**Required action**
Scan the records below for the line containing "Sb 8.487 1.372 14.38" and the line containing "Te 5.003 1.127 18.791". Copy both, plus every line between, exactly.

[Entries shown — start]

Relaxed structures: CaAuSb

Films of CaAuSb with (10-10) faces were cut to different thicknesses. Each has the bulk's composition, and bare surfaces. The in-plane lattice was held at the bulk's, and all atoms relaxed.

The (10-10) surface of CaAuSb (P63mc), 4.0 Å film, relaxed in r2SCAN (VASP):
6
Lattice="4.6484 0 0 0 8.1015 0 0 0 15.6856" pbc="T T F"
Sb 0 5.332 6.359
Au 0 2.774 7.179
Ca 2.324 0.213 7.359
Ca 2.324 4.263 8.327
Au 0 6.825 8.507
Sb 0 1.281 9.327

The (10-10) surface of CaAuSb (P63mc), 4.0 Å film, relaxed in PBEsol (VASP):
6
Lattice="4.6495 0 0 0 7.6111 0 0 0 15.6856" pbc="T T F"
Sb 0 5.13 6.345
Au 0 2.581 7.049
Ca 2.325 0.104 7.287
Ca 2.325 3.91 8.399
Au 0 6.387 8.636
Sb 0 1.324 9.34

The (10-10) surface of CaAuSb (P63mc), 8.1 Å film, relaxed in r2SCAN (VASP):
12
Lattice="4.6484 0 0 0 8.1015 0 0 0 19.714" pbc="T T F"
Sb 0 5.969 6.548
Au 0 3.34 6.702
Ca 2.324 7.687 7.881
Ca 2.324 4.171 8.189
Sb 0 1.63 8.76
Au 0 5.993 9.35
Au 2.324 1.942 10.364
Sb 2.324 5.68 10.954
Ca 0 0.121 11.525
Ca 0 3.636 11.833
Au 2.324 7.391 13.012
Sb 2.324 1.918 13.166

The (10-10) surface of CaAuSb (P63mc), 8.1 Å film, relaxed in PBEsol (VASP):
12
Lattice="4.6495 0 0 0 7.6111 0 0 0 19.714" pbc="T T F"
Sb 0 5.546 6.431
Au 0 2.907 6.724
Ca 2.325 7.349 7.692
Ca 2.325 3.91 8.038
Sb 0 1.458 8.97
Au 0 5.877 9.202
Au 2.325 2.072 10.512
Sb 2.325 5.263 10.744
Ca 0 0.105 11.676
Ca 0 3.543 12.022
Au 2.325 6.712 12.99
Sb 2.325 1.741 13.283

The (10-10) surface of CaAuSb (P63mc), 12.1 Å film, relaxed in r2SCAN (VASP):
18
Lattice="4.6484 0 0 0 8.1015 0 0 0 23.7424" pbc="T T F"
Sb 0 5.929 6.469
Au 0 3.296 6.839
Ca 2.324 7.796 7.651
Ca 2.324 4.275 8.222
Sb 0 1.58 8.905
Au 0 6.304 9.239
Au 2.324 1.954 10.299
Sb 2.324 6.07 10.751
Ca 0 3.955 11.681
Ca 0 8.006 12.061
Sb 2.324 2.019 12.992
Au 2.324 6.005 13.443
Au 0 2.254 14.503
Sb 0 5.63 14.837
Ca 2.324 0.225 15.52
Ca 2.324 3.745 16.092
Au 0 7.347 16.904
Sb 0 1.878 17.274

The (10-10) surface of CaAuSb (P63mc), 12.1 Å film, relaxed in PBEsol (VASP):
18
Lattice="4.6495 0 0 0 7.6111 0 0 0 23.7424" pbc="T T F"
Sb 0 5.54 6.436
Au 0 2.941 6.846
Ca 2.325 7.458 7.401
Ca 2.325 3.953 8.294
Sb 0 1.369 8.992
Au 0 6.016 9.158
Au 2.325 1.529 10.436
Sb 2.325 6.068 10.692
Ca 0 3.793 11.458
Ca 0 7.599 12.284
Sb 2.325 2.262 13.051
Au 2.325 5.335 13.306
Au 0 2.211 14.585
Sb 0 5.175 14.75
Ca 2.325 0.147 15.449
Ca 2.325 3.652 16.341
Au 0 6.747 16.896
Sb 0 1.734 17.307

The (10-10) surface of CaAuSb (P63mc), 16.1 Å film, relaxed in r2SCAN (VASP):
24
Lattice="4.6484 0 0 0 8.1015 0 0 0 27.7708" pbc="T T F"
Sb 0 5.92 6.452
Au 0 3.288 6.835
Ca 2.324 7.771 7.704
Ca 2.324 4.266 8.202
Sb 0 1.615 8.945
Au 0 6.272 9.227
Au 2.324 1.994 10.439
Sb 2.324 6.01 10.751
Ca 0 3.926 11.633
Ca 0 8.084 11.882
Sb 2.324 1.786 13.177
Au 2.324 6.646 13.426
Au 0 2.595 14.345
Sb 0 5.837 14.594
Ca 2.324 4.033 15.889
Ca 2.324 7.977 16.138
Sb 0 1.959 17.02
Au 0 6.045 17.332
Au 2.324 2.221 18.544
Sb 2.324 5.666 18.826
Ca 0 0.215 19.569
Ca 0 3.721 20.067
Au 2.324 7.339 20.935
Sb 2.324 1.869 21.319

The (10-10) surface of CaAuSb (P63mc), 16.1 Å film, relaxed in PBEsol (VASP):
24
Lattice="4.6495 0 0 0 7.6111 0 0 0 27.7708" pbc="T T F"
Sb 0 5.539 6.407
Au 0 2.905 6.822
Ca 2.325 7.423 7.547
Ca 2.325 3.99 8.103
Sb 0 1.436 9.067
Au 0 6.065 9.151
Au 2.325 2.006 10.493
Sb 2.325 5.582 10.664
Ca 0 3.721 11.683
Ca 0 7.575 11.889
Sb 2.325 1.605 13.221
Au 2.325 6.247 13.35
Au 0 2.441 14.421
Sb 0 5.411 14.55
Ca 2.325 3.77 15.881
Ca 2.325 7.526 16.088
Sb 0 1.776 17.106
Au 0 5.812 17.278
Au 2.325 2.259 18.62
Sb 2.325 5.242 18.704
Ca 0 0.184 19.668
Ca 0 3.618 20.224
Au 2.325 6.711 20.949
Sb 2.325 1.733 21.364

[Entries shown — finish]
[Entries shown — start]

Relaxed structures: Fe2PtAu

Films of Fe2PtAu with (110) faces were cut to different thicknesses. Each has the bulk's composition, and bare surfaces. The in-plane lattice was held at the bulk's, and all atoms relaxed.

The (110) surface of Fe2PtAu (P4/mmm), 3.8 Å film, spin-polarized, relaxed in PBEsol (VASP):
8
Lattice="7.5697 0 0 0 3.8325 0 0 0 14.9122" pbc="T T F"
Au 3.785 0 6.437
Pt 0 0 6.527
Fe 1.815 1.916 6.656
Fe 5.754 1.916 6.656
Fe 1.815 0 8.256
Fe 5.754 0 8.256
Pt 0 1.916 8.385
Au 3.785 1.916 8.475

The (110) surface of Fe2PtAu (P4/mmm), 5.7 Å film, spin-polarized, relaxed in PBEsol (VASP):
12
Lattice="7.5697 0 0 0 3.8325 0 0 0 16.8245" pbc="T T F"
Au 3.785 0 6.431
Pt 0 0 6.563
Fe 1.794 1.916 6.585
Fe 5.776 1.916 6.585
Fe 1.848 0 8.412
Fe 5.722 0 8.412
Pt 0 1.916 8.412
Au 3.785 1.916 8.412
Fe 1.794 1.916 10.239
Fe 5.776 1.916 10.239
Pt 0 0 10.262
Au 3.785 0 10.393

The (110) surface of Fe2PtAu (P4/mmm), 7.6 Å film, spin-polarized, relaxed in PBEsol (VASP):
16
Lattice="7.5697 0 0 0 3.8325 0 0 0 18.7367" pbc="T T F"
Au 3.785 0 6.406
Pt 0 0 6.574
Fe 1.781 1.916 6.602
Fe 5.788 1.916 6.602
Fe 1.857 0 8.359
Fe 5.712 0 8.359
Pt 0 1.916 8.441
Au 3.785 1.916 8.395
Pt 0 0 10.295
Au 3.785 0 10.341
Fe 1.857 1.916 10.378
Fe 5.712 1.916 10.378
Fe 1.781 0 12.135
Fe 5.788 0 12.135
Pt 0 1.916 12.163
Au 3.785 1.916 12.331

[Entries shown — finish]
[Entries shown — start]

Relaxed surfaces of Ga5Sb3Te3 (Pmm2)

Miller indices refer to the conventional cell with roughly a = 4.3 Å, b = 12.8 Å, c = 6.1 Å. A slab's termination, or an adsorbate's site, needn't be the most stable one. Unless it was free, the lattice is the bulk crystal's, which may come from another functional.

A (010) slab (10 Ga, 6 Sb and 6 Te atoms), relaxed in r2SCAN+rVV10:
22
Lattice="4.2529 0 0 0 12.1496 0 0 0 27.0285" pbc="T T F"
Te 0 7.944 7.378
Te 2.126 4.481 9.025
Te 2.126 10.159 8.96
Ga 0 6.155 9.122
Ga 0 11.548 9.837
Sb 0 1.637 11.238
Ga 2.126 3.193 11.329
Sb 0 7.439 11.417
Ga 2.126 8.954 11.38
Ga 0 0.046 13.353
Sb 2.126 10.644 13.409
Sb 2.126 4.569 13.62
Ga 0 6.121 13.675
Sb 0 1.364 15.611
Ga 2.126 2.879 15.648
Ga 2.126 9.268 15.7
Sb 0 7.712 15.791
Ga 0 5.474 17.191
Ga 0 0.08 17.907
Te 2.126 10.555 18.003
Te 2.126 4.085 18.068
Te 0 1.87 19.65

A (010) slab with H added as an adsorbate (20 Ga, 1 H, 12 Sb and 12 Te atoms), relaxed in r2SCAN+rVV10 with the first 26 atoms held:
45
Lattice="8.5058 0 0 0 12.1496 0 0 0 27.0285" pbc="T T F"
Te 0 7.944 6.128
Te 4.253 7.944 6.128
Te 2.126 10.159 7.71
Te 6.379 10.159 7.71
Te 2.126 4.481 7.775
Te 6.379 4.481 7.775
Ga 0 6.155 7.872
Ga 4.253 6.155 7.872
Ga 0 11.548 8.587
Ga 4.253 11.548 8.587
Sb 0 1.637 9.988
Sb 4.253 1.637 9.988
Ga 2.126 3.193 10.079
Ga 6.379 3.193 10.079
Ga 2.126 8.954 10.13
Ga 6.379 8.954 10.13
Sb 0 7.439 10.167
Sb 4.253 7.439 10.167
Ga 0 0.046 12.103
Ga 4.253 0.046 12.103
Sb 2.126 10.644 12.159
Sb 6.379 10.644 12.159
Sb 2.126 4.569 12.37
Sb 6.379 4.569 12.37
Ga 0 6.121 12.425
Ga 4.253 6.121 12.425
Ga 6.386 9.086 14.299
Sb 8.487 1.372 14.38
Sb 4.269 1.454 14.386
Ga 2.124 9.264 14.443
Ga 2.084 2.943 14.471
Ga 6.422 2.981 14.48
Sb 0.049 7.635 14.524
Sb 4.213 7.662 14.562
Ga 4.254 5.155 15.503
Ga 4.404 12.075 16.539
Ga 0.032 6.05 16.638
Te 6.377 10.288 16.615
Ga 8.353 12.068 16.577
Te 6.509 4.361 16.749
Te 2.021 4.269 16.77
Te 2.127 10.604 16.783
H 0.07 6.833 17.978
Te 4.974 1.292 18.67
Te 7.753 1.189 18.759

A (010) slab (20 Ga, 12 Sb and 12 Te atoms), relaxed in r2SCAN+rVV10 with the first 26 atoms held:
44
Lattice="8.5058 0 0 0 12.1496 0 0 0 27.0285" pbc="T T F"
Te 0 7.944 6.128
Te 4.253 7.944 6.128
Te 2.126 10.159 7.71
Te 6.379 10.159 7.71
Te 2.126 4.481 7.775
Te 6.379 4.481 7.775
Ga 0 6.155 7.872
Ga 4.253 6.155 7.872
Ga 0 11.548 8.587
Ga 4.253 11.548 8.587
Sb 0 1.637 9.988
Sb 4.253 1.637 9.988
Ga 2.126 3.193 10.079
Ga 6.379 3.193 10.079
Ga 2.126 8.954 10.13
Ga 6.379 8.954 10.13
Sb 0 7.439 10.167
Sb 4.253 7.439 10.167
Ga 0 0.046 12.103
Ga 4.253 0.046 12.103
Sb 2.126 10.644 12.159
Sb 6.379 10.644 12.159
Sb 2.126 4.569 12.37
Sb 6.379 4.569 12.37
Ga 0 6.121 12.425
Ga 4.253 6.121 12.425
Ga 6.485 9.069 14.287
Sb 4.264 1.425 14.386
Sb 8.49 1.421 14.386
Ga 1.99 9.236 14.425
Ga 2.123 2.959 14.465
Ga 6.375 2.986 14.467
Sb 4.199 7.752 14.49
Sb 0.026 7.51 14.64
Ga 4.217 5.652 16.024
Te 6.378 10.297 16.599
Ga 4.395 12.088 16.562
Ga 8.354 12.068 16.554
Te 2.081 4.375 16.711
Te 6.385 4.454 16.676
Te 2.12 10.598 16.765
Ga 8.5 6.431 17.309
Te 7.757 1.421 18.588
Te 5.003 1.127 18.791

[Entries shown — finish]

**Solution to this task**
Sb 8.487 1.372 14.38
Sb 4.269 1.454 14.386
Ga 2.124 9.264 14.443
Ga 2.084 2.943 14.471
Ga 6.422 2.981 14.48
Sb 0.049 7.635 14.524
Sb 4.213 7.662 14.562
Ga 4.254 5.155 15.503
Ga 4.404 12.075 16.539
Ga 0.032 6.05 16.638
Te 6.377 10.288 16.615
Ga 8.353 12.068 16.577
Te 6.509 4.361 16.749
Te 2.021 4.269 16.77
Te 2.127 10.604 16.783
H 0.07 6.833 17.978
Te 4.974 1.292 18.67
Te 7.753 1.189 18.759

A (010) slab (20 Ga, 12 Sb and 12 Te atoms), relaxed in r2SCAN+rVV10 with the first 26 atoms held:
44
Lattice="8.5058 0 0 0 12.1496 0 0 0 27.0285" pbc="T T F"
Te 0 7.944 6.128
Te 4.253 7.944 6.128
Te 2.126 10.159 7.71
Te 6.379 10.159 7.71
Te 2.126 4.481 7.775
Te 6.379 4.481 7.775
Ga 0 6.155 7.872
Ga 4.253 6.155 7.872
Ga 0 11.548 8.587
Ga 4.253 11.548 8.587
Sb 0 1.637 9.988
Sb 4.253 1.637 9.988
Ga 2.126 3.193 10.079
Ga 6.379 3.193 10.079
Ga 2.126 8.954 10.13
Ga 6.379 8.954 10.13
Sb 0 7.439 10.167
Sb 4.253 7.439 10.167
Ga 0 0.046 12.103
Ga 4.253 0.046 12.103
Sb 2.126 10.644 12.159
Sb 6.379 10.644 12.159
Sb 2.126 4.569 12.37
Sb 6.379 4.569 12.37
Ga 0 6.121 12.425
Ga 4.253 6.121 12.425
Ga 6.485 9.069 14.287
Sb 4.264 1.425 14.386
Sb 8.49 1.421 14.386
Ga 1.99 9.236 14.425
Ga 2.123 2.959 14.465
Ga 6.375 2.986 14.467
Sb 4.199 7.752 14.49
Sb 0.026 7.51 14.64
Ga 4.217 5.652 16.024
Te 6.378 10.297 16.599
Ga 4.395 12.088 16.562
Ga 8.354 12.068 16.554
Te 2.081 4.375 16.711
Te 6.385 4.454 16.676
Te 2.12 10.598 16.765
Ga 8.5 6.431 17.309
Te 7.757 1.421 18.588
Te 5.003 1.127 18.791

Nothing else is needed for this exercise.